- [What you need to do]:
Report how many lines in the records hold the string "without"; give the number and nothing else.

- [Exercise material]:

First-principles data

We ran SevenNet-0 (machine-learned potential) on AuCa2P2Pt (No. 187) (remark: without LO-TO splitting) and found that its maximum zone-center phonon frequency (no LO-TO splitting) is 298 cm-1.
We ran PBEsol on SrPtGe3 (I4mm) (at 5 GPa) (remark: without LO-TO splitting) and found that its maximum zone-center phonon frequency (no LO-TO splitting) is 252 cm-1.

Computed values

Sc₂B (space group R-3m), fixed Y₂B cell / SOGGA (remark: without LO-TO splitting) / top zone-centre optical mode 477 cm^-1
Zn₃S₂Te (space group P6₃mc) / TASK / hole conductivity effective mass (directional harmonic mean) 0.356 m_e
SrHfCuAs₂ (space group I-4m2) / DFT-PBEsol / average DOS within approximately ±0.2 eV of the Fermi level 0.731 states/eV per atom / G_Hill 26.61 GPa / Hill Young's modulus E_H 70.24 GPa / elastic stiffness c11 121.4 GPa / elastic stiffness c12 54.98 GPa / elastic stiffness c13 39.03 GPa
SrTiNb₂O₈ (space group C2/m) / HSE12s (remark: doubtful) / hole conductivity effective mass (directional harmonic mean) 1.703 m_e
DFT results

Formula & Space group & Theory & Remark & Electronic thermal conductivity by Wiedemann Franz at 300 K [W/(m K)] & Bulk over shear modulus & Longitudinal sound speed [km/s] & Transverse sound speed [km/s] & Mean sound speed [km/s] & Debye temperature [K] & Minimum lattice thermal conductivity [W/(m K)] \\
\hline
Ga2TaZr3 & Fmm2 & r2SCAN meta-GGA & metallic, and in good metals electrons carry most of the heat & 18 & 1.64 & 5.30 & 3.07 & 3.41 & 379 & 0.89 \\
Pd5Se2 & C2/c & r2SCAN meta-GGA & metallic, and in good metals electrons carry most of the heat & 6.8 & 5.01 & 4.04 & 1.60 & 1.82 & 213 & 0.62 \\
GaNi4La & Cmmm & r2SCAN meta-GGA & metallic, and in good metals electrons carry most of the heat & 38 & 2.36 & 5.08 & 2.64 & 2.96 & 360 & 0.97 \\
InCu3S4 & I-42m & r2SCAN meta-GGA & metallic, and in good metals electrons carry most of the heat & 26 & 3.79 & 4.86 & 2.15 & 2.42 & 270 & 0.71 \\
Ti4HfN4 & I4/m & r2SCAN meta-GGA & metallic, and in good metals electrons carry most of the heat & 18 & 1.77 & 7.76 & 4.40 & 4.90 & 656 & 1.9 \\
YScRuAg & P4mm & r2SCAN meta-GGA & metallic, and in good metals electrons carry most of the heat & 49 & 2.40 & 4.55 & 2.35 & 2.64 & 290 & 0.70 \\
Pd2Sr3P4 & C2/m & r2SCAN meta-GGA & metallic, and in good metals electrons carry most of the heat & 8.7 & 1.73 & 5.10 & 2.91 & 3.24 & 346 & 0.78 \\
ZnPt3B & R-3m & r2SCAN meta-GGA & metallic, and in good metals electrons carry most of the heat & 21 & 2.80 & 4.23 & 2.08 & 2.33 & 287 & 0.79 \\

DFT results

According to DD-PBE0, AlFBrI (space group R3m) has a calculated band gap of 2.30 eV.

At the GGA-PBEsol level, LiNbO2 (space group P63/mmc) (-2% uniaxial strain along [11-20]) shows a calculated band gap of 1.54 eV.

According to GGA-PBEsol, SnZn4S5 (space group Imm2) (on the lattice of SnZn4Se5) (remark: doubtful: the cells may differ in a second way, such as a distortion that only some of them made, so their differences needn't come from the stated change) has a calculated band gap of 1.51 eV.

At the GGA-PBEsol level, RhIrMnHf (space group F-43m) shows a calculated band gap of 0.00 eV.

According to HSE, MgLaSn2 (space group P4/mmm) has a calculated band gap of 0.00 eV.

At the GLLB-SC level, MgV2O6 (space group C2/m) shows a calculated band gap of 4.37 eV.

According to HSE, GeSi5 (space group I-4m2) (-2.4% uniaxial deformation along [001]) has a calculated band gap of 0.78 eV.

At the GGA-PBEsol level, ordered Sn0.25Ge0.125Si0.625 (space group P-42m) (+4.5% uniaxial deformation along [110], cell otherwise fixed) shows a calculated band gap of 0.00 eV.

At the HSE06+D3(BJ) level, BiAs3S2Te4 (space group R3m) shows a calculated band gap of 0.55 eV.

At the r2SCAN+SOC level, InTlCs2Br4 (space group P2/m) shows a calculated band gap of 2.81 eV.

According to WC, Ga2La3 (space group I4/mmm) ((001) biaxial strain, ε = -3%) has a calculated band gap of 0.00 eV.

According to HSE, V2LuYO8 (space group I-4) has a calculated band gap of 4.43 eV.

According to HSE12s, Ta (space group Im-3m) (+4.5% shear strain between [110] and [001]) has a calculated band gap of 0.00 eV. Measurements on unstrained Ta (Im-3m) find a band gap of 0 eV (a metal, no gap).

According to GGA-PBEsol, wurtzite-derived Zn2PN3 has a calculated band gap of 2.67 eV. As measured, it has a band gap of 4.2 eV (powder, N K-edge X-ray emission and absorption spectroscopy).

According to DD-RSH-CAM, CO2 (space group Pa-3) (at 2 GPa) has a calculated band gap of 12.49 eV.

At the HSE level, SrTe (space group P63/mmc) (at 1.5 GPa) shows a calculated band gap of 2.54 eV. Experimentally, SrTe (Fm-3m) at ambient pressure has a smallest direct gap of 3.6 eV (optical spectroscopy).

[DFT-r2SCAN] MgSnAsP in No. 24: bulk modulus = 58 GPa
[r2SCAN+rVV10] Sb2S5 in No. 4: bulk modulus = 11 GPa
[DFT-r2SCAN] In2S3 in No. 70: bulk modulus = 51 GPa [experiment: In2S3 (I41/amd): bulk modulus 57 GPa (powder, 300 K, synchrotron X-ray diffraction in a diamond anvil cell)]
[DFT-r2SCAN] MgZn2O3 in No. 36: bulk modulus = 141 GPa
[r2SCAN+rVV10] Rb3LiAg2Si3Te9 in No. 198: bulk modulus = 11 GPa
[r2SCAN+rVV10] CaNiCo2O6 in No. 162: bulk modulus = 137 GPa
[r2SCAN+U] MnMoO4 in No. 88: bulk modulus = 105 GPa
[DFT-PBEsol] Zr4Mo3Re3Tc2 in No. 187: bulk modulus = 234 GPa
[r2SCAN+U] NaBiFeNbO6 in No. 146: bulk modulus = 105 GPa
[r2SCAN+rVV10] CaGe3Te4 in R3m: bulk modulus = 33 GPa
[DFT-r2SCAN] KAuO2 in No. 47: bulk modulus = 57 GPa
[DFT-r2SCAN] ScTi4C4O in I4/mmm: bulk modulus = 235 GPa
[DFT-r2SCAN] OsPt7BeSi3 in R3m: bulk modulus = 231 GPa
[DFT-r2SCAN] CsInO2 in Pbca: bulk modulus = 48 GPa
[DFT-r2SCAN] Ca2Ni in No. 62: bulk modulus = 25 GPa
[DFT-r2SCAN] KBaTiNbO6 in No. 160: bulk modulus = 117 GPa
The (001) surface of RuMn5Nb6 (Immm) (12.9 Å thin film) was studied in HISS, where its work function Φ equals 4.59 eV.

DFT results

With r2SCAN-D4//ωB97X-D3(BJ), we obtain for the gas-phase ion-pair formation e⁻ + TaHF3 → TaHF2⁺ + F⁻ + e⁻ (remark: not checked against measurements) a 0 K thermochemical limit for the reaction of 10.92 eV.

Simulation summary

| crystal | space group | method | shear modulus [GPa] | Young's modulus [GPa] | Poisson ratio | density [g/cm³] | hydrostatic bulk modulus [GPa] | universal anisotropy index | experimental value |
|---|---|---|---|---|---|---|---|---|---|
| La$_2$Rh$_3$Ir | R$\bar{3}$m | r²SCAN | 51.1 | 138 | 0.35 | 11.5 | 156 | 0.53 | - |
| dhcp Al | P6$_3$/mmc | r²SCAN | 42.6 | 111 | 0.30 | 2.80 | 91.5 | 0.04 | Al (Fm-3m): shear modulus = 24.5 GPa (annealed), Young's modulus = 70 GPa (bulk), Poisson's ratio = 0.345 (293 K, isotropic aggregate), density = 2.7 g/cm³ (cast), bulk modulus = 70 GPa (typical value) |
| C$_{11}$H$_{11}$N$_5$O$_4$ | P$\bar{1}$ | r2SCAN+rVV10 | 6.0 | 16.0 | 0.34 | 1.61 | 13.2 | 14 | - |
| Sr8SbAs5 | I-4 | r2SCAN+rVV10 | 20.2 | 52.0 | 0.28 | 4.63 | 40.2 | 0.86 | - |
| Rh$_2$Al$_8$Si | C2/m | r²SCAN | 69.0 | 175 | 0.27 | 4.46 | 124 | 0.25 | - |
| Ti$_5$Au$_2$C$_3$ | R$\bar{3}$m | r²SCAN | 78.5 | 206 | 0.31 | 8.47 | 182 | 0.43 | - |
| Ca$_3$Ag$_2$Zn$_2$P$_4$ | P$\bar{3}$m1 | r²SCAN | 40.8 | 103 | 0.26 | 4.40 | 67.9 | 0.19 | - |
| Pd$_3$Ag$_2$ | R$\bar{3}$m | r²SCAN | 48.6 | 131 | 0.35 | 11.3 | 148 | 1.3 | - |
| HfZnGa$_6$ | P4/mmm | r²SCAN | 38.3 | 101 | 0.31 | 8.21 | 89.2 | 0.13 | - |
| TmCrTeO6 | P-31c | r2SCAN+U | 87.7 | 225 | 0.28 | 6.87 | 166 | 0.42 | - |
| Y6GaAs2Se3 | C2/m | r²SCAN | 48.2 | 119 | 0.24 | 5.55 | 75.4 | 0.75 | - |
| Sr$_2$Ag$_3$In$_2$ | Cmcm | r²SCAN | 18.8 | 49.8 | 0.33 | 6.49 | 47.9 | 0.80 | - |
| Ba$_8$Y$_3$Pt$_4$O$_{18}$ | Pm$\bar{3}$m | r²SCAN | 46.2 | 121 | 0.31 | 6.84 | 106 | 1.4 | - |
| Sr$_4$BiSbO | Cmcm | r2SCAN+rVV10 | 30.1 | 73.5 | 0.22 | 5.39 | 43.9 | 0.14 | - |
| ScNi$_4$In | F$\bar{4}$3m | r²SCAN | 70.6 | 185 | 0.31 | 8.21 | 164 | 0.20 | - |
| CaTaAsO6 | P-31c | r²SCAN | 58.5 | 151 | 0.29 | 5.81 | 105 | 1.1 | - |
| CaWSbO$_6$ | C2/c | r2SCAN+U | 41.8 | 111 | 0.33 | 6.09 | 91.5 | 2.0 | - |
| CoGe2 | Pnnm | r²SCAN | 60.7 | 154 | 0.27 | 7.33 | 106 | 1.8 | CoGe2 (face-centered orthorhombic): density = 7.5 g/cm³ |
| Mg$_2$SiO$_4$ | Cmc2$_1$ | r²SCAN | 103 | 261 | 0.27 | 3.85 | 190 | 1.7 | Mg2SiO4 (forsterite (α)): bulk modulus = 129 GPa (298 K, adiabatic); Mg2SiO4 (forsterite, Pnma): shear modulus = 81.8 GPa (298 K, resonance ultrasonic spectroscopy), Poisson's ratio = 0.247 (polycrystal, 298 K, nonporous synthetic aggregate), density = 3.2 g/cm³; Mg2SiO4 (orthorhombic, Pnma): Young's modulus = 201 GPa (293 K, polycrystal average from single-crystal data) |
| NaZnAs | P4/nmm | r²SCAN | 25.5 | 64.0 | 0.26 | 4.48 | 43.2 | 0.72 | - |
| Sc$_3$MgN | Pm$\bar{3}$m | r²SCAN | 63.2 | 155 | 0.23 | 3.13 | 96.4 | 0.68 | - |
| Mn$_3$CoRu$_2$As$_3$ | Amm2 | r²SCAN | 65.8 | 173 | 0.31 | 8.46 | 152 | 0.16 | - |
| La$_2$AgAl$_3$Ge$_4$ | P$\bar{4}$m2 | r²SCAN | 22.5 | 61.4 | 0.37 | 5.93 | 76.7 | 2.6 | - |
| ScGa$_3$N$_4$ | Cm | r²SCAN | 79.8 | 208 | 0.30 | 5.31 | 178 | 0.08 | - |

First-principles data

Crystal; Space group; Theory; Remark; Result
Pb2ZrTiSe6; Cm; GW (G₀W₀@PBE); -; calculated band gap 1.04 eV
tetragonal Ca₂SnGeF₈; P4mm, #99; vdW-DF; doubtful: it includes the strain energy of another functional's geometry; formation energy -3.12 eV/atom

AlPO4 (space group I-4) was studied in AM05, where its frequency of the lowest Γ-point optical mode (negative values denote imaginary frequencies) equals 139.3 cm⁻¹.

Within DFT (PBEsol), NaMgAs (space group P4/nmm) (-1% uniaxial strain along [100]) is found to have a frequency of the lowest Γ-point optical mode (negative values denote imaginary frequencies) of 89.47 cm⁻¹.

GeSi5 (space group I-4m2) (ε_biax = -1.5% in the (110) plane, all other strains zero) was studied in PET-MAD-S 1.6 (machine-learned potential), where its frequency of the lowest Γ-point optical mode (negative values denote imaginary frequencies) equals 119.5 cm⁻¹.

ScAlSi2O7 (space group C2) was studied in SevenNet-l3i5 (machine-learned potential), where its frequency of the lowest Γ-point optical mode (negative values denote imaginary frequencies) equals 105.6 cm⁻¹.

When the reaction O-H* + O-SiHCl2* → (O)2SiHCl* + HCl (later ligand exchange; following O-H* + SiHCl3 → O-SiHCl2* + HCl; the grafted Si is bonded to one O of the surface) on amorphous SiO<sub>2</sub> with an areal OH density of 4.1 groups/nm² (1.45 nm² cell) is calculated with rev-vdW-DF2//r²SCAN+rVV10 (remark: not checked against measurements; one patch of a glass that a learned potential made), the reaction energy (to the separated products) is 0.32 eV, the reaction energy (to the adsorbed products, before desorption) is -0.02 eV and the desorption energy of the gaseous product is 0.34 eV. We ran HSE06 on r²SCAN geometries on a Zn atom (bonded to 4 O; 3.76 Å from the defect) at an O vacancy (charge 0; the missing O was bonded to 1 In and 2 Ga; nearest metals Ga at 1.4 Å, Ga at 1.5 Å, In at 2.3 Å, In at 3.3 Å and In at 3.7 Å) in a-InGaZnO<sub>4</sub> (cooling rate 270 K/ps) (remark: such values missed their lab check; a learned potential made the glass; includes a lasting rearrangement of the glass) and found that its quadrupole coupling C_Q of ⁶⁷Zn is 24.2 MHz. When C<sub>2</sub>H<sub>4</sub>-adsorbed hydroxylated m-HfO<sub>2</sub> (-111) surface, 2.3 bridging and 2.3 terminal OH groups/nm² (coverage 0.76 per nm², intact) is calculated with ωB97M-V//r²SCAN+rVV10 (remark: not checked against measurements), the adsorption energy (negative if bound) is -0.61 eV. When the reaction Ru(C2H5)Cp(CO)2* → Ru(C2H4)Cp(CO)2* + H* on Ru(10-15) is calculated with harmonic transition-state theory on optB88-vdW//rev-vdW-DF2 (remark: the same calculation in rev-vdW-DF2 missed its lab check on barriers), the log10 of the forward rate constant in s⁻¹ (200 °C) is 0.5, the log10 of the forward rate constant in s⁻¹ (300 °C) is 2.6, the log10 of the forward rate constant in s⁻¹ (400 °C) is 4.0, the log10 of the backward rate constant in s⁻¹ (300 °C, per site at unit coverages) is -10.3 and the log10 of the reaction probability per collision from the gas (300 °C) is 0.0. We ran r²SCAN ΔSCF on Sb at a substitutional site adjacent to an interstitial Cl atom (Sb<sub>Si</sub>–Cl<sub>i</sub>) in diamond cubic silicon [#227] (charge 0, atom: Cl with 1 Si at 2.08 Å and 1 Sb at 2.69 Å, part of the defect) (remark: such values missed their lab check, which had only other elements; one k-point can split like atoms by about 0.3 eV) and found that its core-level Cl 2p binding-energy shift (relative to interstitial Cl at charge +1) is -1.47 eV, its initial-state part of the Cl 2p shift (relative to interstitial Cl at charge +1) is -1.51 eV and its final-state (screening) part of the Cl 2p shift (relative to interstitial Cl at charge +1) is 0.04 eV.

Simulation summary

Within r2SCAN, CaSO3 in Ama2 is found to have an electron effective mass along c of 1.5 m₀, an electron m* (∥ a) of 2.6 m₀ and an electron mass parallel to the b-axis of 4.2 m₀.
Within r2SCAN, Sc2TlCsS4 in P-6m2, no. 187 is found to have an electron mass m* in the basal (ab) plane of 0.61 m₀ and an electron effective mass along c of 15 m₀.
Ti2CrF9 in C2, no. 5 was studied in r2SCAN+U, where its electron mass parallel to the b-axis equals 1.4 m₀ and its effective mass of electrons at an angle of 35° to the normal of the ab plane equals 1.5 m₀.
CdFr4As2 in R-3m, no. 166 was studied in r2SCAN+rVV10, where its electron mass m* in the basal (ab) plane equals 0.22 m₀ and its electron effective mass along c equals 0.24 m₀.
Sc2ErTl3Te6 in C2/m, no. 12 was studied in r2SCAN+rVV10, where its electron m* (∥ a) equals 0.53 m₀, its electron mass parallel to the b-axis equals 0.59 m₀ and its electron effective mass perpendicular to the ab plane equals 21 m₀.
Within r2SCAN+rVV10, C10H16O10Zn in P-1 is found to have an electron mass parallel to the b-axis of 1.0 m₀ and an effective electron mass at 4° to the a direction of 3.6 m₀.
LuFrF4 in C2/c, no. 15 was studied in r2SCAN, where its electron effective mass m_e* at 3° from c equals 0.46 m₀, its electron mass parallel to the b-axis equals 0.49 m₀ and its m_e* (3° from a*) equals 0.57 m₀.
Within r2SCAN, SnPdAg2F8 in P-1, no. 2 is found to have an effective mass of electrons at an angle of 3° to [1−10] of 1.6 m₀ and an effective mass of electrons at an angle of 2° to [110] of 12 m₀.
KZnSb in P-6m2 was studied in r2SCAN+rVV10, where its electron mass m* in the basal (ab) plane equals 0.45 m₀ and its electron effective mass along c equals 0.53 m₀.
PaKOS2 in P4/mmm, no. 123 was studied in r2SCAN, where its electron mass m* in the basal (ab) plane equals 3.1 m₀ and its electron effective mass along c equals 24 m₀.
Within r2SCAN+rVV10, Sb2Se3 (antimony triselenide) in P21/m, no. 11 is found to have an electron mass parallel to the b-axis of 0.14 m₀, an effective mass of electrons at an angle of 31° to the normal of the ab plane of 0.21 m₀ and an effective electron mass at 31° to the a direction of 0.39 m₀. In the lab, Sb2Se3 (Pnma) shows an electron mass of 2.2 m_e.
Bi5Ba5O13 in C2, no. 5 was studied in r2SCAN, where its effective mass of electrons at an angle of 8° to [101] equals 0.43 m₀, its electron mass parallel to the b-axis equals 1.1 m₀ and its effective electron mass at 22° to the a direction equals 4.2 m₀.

- [Result of the task]:
3